Farm auctions online aren’t the same

During the winter our mailbox is filled with flyers for farm equipment auctions. Usually auctions are in person, but over the last few years we’ve been attending more online auctions.

There’s something about a live auction. Usually you know the farmer and it’s either a retirement or estate sale. You can see the equipment, sit in the cab, and turn it on. During the sale, the crowd talks about the prices, weather, and crops while they wait for the lot they’re interested in. The musical chant of an auctioneer pulls you in as they get the crowd motivated to bid, playing bidders against each other until the final gavel. Spotters scan the crowd for bids and let out their own unique call when they’ve caught the nod of head or another indicator the price has been raised. 

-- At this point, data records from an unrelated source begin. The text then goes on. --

Q: What does r2SCAN+rVV10 give for KBr3 (space group Pnma)?
A: The magnetic moment per atom is 0.00 μ_B/atom.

Simulation summary

compound, space group, functional, computed minimum direct band gap [eV], bandgap calculated with spin–orbit coupling (SOC) [eV]
LiLa2NbO6, P2_1/c, HSE06, 5.15, 5.09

Calculated properties

HfZrCN (P4/mmm), (110) slab, 4.6 Å thin film
functional: PBE
E$_{vac}$ − E$_F$: 2.59 eV

CeB$_6$ (Pm$\bar{3}$m), (111) slab, 4.7 Å thin film
functional: PBEsol
E$_{vac}$ − E$_F$: 4.12 eV
lab value: work function 2.71 eV (single crystal, (111) face, thermionic emission)

C40 NbSi2 (P6222), (0001) surface, 10.9 Å film
functional: LDA
E$_{vac}$ − E$_F$: 4.31 eV
lab value: NbSi2 (P6222): work function 4.2 eV

In2Ga4SeS5, neutral Ga vacancy (site 3 of 4) in a sheet, 36-atom cell
functional: r²SCAN+D3(BJ)-ATM
E$_{vac}$ − E$_F$: 5.98 eV

ScGe (Cmcm), (010) slab, 10.0 Å thin film
functional: PBE
E$_{vac}$ − E$_F$: 2.78 eV

Y$_2$C, slab cut parallel to the (11$\bar{2}$0) plane, thickness ≈ 7 Å
functional: r2SCAN
E$_{vac}$ − E$_F$: 2.79 eV

HfS2, neutral Hf vacancy in a sheet, 36-atom cell
functional: PBEsol
E$_{vac}$ − E$_F$: 6.59 eV

beta-SbO$_2$, (110) slab, 10.1 Å thin film
functional: r2SCAN
E$_{vac}$ − E$_F$: 5.69 eV

Pt$_2$GeSi (Pmn2$_1$), (100) slab, 7.3 Å thin film
functional: PBE
E$_{vac}$ − E$_F$: 4.74 eV

Mg$_4$InSb (R$\bar{3}$m), (11$\bar{2}$0) slab, 7.1 Å thin film
functional: PBEsol
E$_{vac}$ − E$_F$: 3.88 eV

MgAg2La, (110) film, about 10 Å thick (on the ordered crystal's own axes)
functional: RPBE
E$_{vac}$ − E$_F$: 2.12 eV

WGe2 (I4/mmm), (110) surface, 7.0 Å film
functional: PBE
E$_{vac}$ − E$_F$: 4.36 eV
DFT results

Janus 2H MoSSe monolayer (no substrate) with substitutional N_S
functional: HSE06 hybrid DFT
remark: such values missed their lab check
ε(0/−) − Ev: 1.10 eV
Ec − ε(0/−): 1.00 eV
defect level ε(0/-1) with respect to the vacuum level: -4.96 eV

DFT results

hydroxylated monoclinic HfO2(-111), with 2.3 terminal OH and 2.3 bridging OH per nm², surface Hf atom (bonded to 7 O; 1.8 Å below the adsorbate-free surface's top heavy atom) beside reacted tBuCOOH (split into C5H9O2 (on Hf) and H (on O)), coverage 0.76 per nm² by r2SCAN ΔSCF on r2SCAN+rVV10 geometries (remark: its lab check passed, but had no case like this; its calibration, in a metal, may not carry over; other products may be lower; less sure for a transition metal in a compound) -> BE(Hf 4f7/2) relative to E_vac of the surface prior to adsorption (single-line experimental calibration) 21.50 eV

Boltzmann equation in r2SCAN gives C2HfMo [P63/mmc] (temperature: 300, grain: 20) (remark: without scattering by electrons; metallic, and in good metals electrons carry most of the heat; the lattice part leaves out scattering by electrons, so may be too high) a r2SCAN BTE lattice thermal conductivity at room temperature, averaged over x, y and z of 66.88 W m-1 K-1, a minimum over directions of the lattice thermal conductivity κl at room temperature from r2SCAN Boltzmann transport of 34.57 W m-1 K-1, an anisotropy factor κ_lat(max)/κ_lat(min) at room temperature from the BTE with the r2SCAN meta-GGA of 2.40 and an average lattice thermal conductivity at room temperature for a grain size of 20 nm (r2SCAN) of 10.54 W m-1 K-1.

DFT-HSE06 predicts that Bi3ScS6 [R-3] has a calculated energy gap of 2.33 eV.

r2SCAN+U predicts that rhombohedral CuFeO2 (gap: HSE06, wavelength: 589, thickness: 100) has a calculated EP at the smallest direct gap of 0.30 eV.

DFT-r2SCAN predicts that GaSiTa4 [I422] has a G of 132 GPa and a Young's modulus of elasticity of 329 GPa.

r2SCAN+rVV10 predicts that Bi-I has a magnetic moment of 0.00 μB per atom.

Meep, on r2SCAN+U with the gap of HSE06 gives Cu3Fe4NdO12 [Im-3] a wire-grid polarizer extinction ratio at 248 nm of 59.6 dB and a pass-axis transmittance of the wire grid at 248 nm of 41 %.

DFT-r2SCAN gives the (11-1) face of Ce5O12Ti2 [C2/m] a surface energy of 0.92 J m-2.

DFT (LDA) gives Cu7Zn9 [Pm-3m] an atomic volume of 12.0 Å³/atom.

HSE06 with spin-orbit coupling, on the junction's k-mesh predicts that Sr2SbH [P4/nmm] has a calculated energy gap Eg of the crystal forming the junction (spin-orbit interaction included) of 1.32 eV.

DFT-r2SCAN predicts that NaCl-type BaPo has a phononic thermal conductivity κph parallel to the crystallographic a axis at room temperature from the BTE at the r2SCAN level of 5.59 W m-1 K-1, a κph(300 K) parallel to b from the Peierls–Boltzmann equation at the r²SCAN level of 5.59 W m-1 K-1, a lattice thermal conductivity along the c axis at room temperature (BTE, r2SCAN) of 5.59 W m-1 K-1, a phonon mean free path at 50% cumulative lattice thermal conductivity at room temperature (BTE, r2SCAN) of 31.0 nm, an average lattice thermal conductivity κL at room temperature without isotope scattering (Boltzmann transport equation, r2SCAN) of 5.60 W m-1 K-1 and a four-phonon scattering fraction for heat-carrying modes at room temperature from the Boltzmann transport equation with r2SCAN of 19.0 %.

In experiments on CuSbS2 (Pnma), the volume is 20.69 Å³/atom (diffraction). r2SCAN+rVV10 gives chalcostibite CuSbS2 [Pnma] an atomic volume of 20.5 Å³/atom.

DFT-r2SCAN gives the (001) face of Ga2ScZr2 [P4/mbm] a surface energy of 1.89 J m-2.

DFT-r2SCAN predicts that Hf2IrMn3 [P63/mmc] (remark: the magnetic order is undecided) has a magnetic moment of 0.00 μB per atom.

Meep, on r2SCAN gives Au9SrZn3 [C2/m] a wire-grid polarizer extinction ratio at 365 nm of 17.1 dB and a pass-axis transmittance of the wire grid at 365 nm of 61 %.

DFT-r2SCAN predicts that AsCdIn3Te4 [P1] has an ε_elec from r2SCAN of 9.09.

Experiment gives MnSb2 (Pnnm) an ordered moment of 2.7 μB (for Mn, 4 K, powder neutron diffraction). DFT-r2SCAN gives MnSb2 [I4/mcm] a site magnetic moment (max.) of 3.89 μB, a net magnetization of 0.00 T, a magnitude of the spin polarisation P at the Fermi energy of 0.00 % and a magnetic energy difference ΔE = E_other − EFM (lowest-energy other order) of -63 meV per magnetic atom.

There are still some live auctions being held, but more of the flyers arriving are for online auctions – which aren’t new for the industry but relatively new to us.   

Two years ago, we bought a tractor during a live online auction. It’s almost like being there in person, except you are participating on the computer or your phone. You can hear the auctioneer and still get pulled into the excitement of the bidding. From a chair in the farm office, we bought a tractor out of the Midwest.

This year we participated in our first timed online auction. It reminded me of eBay: Bidding opens on a certain day and stays open for a week or more. You know what time the bidding closes, but it’s a soft close so if a bid comes in during the last minute, the auction is extended to allow for someone to raise it. The lots time out throughout the day, so, just like a live auction, you can watch it all day. Unlike a live auction, you know when the lot you’re interested in will close, so you don’t have to wait around for your item to come up. 

I can see advantages to timed online auctions. Equipment up for bid can be anywhere. The recent sale I mentioned had equipment listed that was spread across the United States. While you can’t sit in the driver’s seat, the listings have detailed photos and videos so you can see and hear the equipment running. You can bid from the field and don’t have to miss a day’s work to attend.

While online auctions have benefits, I hope the days of live auctions aren’t over. The call of the auctioneer, murmur of the crowd, and excitement of watching it live can’t be replaced by a screen.